While South African citizens temporarily working overseas are still subject to South African tax laws, individuals who wish to permanently emigrate to a new country need to ensure that they follow the correct steps to enable them to take their savings with them and avoid running up against unnecessary tax problems down the line.
This is according to Daniel Baines, tax consultant at Mazars, who says that individuals who emigrate to new tax jurisdictions could face problems in withdrawing their retirement annuities (RA) if they wait too long before getting their tax affairs in order.
“One of the main problems is that withdrawing your RA requires up-to-date tax returns to be submitted. If you have not applied to the South African Reserve Bank to no longer be considered as a South African resident for exchange control purposes prior to emigration, and you subsequently do not file South African tax returns for a number of years after emigrating, gaining access to your South African RA may prove difficult.”

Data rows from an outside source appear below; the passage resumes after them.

O 2.983 8.068 21.807
O 6.485 8.07 21.806
O 9.985 8.069 21.805
O 2.982 0.291 22.002
O 6.484 0.293 22.004
O 9.982 0.29 22.006
O 2.983 5.542 22.005
O 6.48 5.541 22.004
O 9.979 5.541 22.006
Hf 1.232 1.405 22.293
Hf 4.733 1.406 22.291
Hf 8.234 1.406 22.295
Hf 1.231 6.655 22.29
Hf 4.732 6.657 22.291
Hf 8.23 6.655 22.292
Hf 2.982 4.069 23.394
Hf 6.479 4.069 23.394
Hf 9.981 4.069 23.396
Hf 2.982 9.319 23.392
Hf 6.483 9.32 23.392
Hf 9.982 9.317 23.393
O 1.232 2.773 23.766
O 4.731 2.773 23.764
O 8.233 2.774 23.767
O 1.232 5.215 23.817
O 4.731 5.215 23.818
O 8.228 5.215 23.82
O 1.231 8.023 23.761
O 4.734 8.025 23.762
O 8.232 8.024 23.763
O 1.233 10.464 23.819
O 4.731 10.465 23.816
O 8.231 10.466 23.821

A slab (Hf24O111Sc6Si24W2), relaxed in r2SCAN:
167
Lattice="10.5 0 0 0 10.5 0 0 0 29" pbc="T T F"
O 3.448 8.718 5.025
O 0.634 7.739 5.179
O 6.03 9.548 5.154
O 8.596 8.468 5.513
O 4.009 0.845 5.621
Si 4.506 9.771 5.736
O 7.993 0.663 5.786
Si 2.166 7.961 5.75
O 9.42 3.087 5.904
Si 7.485 9.611 5.927
O 9.349 5.873 5.996
O 2.666 6.396 5.977
O 3.148 3.468 6.088
Si 9.773 7.464 6.069
O 10.472 0.589 6.17
Si 9.185 1.55 6.464
Si 3.411 1.947 6.683
Si 9.834 4.478 6.71
Si 2.521 4.906 6.685
O 0.948 4.583 6.859
O 1.863 9.152 6.865
Si 1.078 0.036 7.226
O 2.069 1.305 7.342
O 4.611 9.432 7.333
O 7.209 9.273 7.49
O 10.144 7.732 7.646
O 4.399 2.02 7.981
O 3.348 5.159 8.042
O 8.902 1.745 8.064
O 9.188 4.302 8.198
Si 5.838 8.989 8.288
O 0.243 10.16 8.566
O 5.655 7.423 8.677
Si 0.059 8.602 8.98
Si 9.156 2.949 9.123
Si 3.835 1.83 9.541
Si 3.431 4.807 9.625
O 5.879 9.804 9.687
O 2.88 0.506 9.848
O 3.078 3.243 9.822
O 9.305 8.296 9.913
O 1.46 8.55 9.879
O 0.017 2.629 9.975
O 4.919 5.299 10.107
Si 5.733 6.686 10.115
O 7.961 3.084 10.209
O 7.322 6.499 10.442
O 2.372 5.613 10.547
O 5.034 1.831 10.608
Si 1.874 9.971 10.648
O 0.479 0.2 11.043
Si 8.34 7.645 11
O 5.155 7.802 11.177
Si 5.958 9.242 11.223
Si 0.222 1.774 11.378
O 7.479 8.848 11.628
Si 8.07 2.923 11.829
Si 1.919 5.597 12.1
O 9.265 6.962 12.124
O 2.591 9.605 12.078
Si 5.365 1.514 12.167
O 9.309 1.942 12.163
O 0.426 4.959 12.191
O 5.524 10.387 12.241
O 1.442 2.16 12.331
O 6.748 2.3 12.478
O 8.353 4.394 12.48
O 1.787 7.144 12.646
Si 9.508 5.472 12.762
O 2.949 4.816 13.052
Si 2.657 8.419 13.217
O 4.283 1.912 13.265
O 4.151 8.234 13.703
Sc 2.482 1.527 13.821
O 9.581 5.92 14.3
Sc 10.328 7.954 14.444
O 1.742 8.863 14.506
O 9.068 9.312 14.546
O 4.948 5.474 14.618
O 2.052 3.259 14.913
W 3.313 4.785 14.974
Sc 5.185 7.37 15.113
O 9.292 1.848 15.387
O 2.346 6.107 15.449
O 1.517 0.804 15.566
O 7.081 7.393 15.742
O 7.281 3.873 15.832
Sc 8.484 5.795 16.001
Hf 0.634 2.507 16.094
Sc 8.081 9.128 16.178
O 4.09 0.341 16.34
O 6.97 0.767 16.295
O 9.721 7.526 16.331
Sc 2.566 9.597 16.319
W 7.906 2.319 16.425
O 9.952 4.21 16.443
O 3.935 4.119 16.617
O 4.103 7.992 16.658
Hf 5.167 0.651 17.908
O 1.292 9.008 17.908
O 8.84 2.432 18.01
O 6.337 2.514 18.018
O 1.061 2.78 18.02
O 8.932 9.404 18.028
O 8.639 5.884 18.056
O 6.339 9.365 18.06
O 5.766 5.937 18.283
O 0.76 5.951 18.291
Hf 10.068 7.755 18.334
Hf 4.902 4.004 18.402
Hf 10.033 4.307 18.483
Hf 4.936 7.893 18.476
O 3.9 2.098 18.778
O 3.891 9.79 18.844
O 3.294 4.439 19.507
O 3.328 7.451 19.594
Hf 2.179 2.521 19.677
Hf 7.357 5.942 19.708
Hf 2.155 9.342 19.689
Hf 7.673 9.527 19.709
Hf 7.575 2.295 19.806
Hf 2.043 5.962 19.796
O 8.582 4.173 19.912
O 8.642 7.643 19.861
O 1.412 0.694 20.091
O 6.145 0.698 20.067
O 8.689 0.704 20.07
O 0.837 4.148 20.206
O 6.06 4.142 20.178
O 6.134 7.712 20.2
O 0.826 7.755 20.196
O 2.036 2.446 21.848
O 7.286 2.436 21.849
O 2.038 5.934 21.843
O 7.287 5.938 21.846
O 2.038 9.438 21.847
O 7.288 9.432 21.848
O 4.761 2.436 22.042
O 10.009 2.441 22.039
O 4.763 5.936 22.039
O 10.012 5.938 22.036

Baines states that it is therefore vital for all South African citizens thinking about emigrating, to get all of their tax affairs in order as quickly and efficiently as possible. To formally emigrate, Baines says that the following steps are crucial:
1.Ensure that your South African tax returns are up to date;
2.Apply to SARS for an emigration tax clearance certificate; and
3.Apply to the South African Reserve Bank to formally emigrate.
Baines notes that the first two steps can be carried out by a tax advisor, but the third step must be handled by a South African bank.

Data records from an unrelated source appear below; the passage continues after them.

Relaxed structures: CaV on amorphous ZrO2

The learned potential PET-MAD made the oxide and the electrode by melting and quenching. DFT then relaxed the atoms toward forces of 0.1 eV/Å.

A periodic stack of oxide and electrode (Ca21O84V21Zr42), relaxed in r2SCAN:
168
Lattice="10.5 0 0 0 10.5 0 0 0 24.7095" pbc="T T T"
Zr 3.969 0.064 0.412
Zr 8.007 2.086 0.381
O 0.108 5.507 0.38
Zr 6.869 8.774 0.398
Zr 3.57 3.51 0.545
O 7.343 0.159 0.915
O 7.19 4.127 0.911
O 5.767 7.061 0.963
O 1.694 2.943 1.112
Zr 9.709 6.987 1.149
O 9.627 3.075 1.215
O 2.105 10.467 1.357
O 4.44 1.78 1.616
O 10.115 0.542 1.776
O 2.779 7.881 1.762
O 5.13 9.522 1.768
O 4.005 4.865 1.914
O 8.084 8.48 2.13
O 7.63 1.96 2.541
Zr 4.511 7.7 2.572
Zr 0.717 2.215 2.683
O 8.708 5.967 2.743
Zr 8.39 10.414 2.705
O 0.107 7.936 2.797
Zr 8.041 3.977 2.907
Zr 1.778 9.128 3.034
Zr 5.458 1.467 3.366
O 9.874 3.327 3.719
O 5.901 3.473 3.753
O 1.223 0.572 3.938
O 2.224 3.255 3.854
Zr 3.803 4.826 3.91
O 6.699 10.457 3.934
O 3.559 8.936 4.021
O 5.116 6.446 4.149
O 2.389 6.147 4.226
Zr 9.063 7.441 4.164
O 9.211 9.706 4.494
O 4.198 1.474 4.855
O 7.994 4.417 4.949
O 1.209 8.666 5.19
O 7.487 7.898 5.329
O 10.07 6.245 5.414
Zr 2.417 2.533 5.748
Zr 9.977 4.095 5.694
O 4.177 3.917 5.815
Zr 0.395 10.491 5.802
Zr 6.338 3.665 5.85
Zr 7.417 9.996 5.865
O 0.305 2.156 5.968
Zr 1.609 6.684 5.958
O 7.026 1.68 6.095
Zr 3.235 9.157 6.173
O 5.426 9.496 6.276
Zr 5.719 7.264 6.351
O 1.42 4.541 6.478
O 3.648 6.865 6.62
O 2.37 0.621 6.656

He states that individuals who choose to not leave the country permanently, need to still make it a priority to file their tax returns.

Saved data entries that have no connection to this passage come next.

Ga 3.82 5.206 24.321
Ga 0.031 5.354 24.316
P 1.886 3.902 24.46
P 5.751 9.352 24.551
O 0.215 0.663 25.859
O 3.893 6.107 26.086
Gd 2.047 7.468 26.087
Gd 7.298 2.655 26.21
O 0.234 6.169 26.159
O 0.984 3.738 27.565
O 1.855 8.967 27.575
O 5.943 1.848 27.699
O 6.032 4.954 27.811
Nb 4.196 5.582 27.941
Gd 0.448 10.685 27.93
Nb 0.301 5.454 28.058
O 2.184 6.174 28.083
O 6.088 9.788 28.124
Gd 4.334 0.289 28.199
O 2.247 1.074 28.247
O 3.804 4.09 28.996
O 4.422 6.981 29.115
O 0.035 6.901 29.354
Gd 1.934 2.774 29.597
Gd 5.926 3.057 29.581
Gd 2.209 8.05 29.597
O 0.173 4.345 29.741
Gd 6.049 8.507 29.841
O 3.829 9.667 30.026
O 4.454 1.422 30.136
O 7.572 1.444 30.154
O 0.594 9.604 30.196
Nb 0.17 0.113 31.521
O 2.244 3.988 31.509
Gd 0.112 5.622 31.534
Nb 3.987 0.122 31.585
O 2.127 0.769 31.577
O 5.872 4.18 31.606
O 2.103 6.894 31.56
O 5.973 7.009 31.567
O 5.995 10.239 31.558
Gd 4.001 5.483 31.851
O 4.342 1.497 32.891
O 3.767 9.569 32.894
O 0.011 1.443 33.048
O 0.389 9.643 33.066
Gd 2.169 2.654 33.283
Gd 5.912 8.398 33.29
Gd 6.006 2.976 33.506
Gd 2.071 8.1 33.513
O 4.234 6.865 33.729
O 3.854 4.193 33.75
O 0.502 4.125 33.917
O 7.609 6.939 33.906
Gd 0.177 0.137 34.991
O 2.118 1.457 35.246
O 5.996 1.649 35.24
O 5.96 4.83 35.243
Nb 0.116 5.512 35.201
O 2.116 6.244 35.243
O 5.959 9.616 35.243
Nb 3.958 5.551 35.283
O 2.16 9.421 35.251
Gd 4.021 0.073 35.48
O 3.767 4.135 36.588
O 4.342 6.931 36.585
O 0.011 6.878 36.742
O 0.389 4.209 36.76
Gd 5.912 2.964 36.984
Gd 2.169 8.089 36.977
Gd 2.071 2.665 37.208
Gd 6.006 8.41 37.2
O 4.234 1.431 37.423
O 3.854 9.627 37.444
O 7.609 1.505 37.6
O 0.502 9.559 37.611
Gd 0.177 5.571 38.685
Nb 0.116 0.078 38.895
O 2.116 0.809 38.937
O 2.16 3.987 38.945
O 5.959 4.181 38.937
O 2.118 6.891 38.941
O 5.996 7.084 38.935
O 5.96 10.264 38.937
Nb 3.958 0.117 38.977
Gd 4.021 5.507 39.174
O 4.441 1.476 40.296
O 0.598 9.632 40.343
O 7.633 1.397 40.446
O 3.704 9.647 40.355
Gd 2.219 2.593 40.669
Gd 5.83 8.427 40.719
Gd 6.025 3.005 40.86
O 4.144 6.88 40.947
Gd 2.094 8.037 40.913
O 3.841 4.202 41.107
O 0.52 4.077 41.239
O 7.575 6.99 41.373
O 6.078 9.986 42.193
Gd 0.433 10.809 42.199
O 2.255 1.218 42.322
O 5.982 4.868 42.363
Nb 0.299 5.478 42.435
Gd 4.335 0.387 42.614
Nb 4.039 5.598 42.588
O 2.123 6.154 42.585
O 1.823 9.121 42.849
O 5.895 2.035 42.941
O 4.575 7.143 43.541
O 3.998 4.453 44.09
Gd 5.957 3.689 44.206
O 0.065 4.953 44.219
Gd 3.148 8.529 44.34
O 4.01 10.304 44.502

The strained slab of Cmcm Gd3NbO7(100) alone (30 Gd, 10 Nb and 70 O atoms), relaxed in r2SCAN+rVV10:
110
Lattice="7.6854 0 0 0 10.8689 0 0 0 32" pbc="T T F"
O 0.242 0.936 6.624
Gd 7.104 2.747 6.932
O 3.931 6.068 6.94
Gd 2.084 7.268 6.91
O 0.244 6.19 7.037
O 0.921 3.683 8.21
O 1.948 8.975 8.154
O 5.756 1.955 8.353
Gd 0.486 10.712 8.482
O 6.041 4.893 8.59
Nb 4.233 5.595 8.726
Nb 0.292 5.45 8.801
O 6.109 9.807 8.782
O 2.189 6.187 8.855
Gd 4.321 0.291 8.966
O 2.259 1.039 9.017
O 3.784 4.097 9.78
O 4.429 7.021 9.883
O 0.027 6.909 10.083
Gd 1.932 2.767 10.332
Gd 5.926 3.07 10.328
Gd 2.211 8.094 10.311
O 0.208 4.317 10.482
Gd 6.073 8.542 10.546
O 3.842 9.677 10.749
O 4.481 1.421 10.877
O 7.55 1.459 10.869
O 0.603 9.627 10.897
Nb 0.145 0.119 12.224
O 2.252 4.002 12.24
Gd 0.114 5.647 12.244
Nb 3.96 0.14 12.315
O 2.128 0.795 12.278
O 5.873 4.207 12.322
O 2.112 6.93 12.253
O 5.999 7.043 12.277
O 6.001 10.251 12.27
Gd 3.993 5.491 12.555
O 4.349 1.507 13.607
O 3.773 9.579 13.61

“If tax returns are not filed while you live and work abroad, it may prove to be very difficult to get your South African tax affairs in order when you do decide to become a permanent resident in a foreign country.”
Another important point to note, according to Baines, is that South Africans under the age of 55 (unless the RA is worth R7000 or less) will not be able to withdraw funds from their RA unless they formally emigrate.
“If you do not formally emigrate and leave your RA in South Africa, by only bringing it to your new country when you retire, there is a good chance that this asset would also have devalued significantly due to a potentially weaker rand in the future.
“Another common reason for South African citizens to consider formally emigrating is when they have received a large inheritance in South Africa, as they may have issues getting the inheritance out of the country unless they formally emigrate.
“To avoid any issues or delays when you plan to formally emigrate, it is advisable to get your tax affairs in order sooner rather than later,” Baines concludes.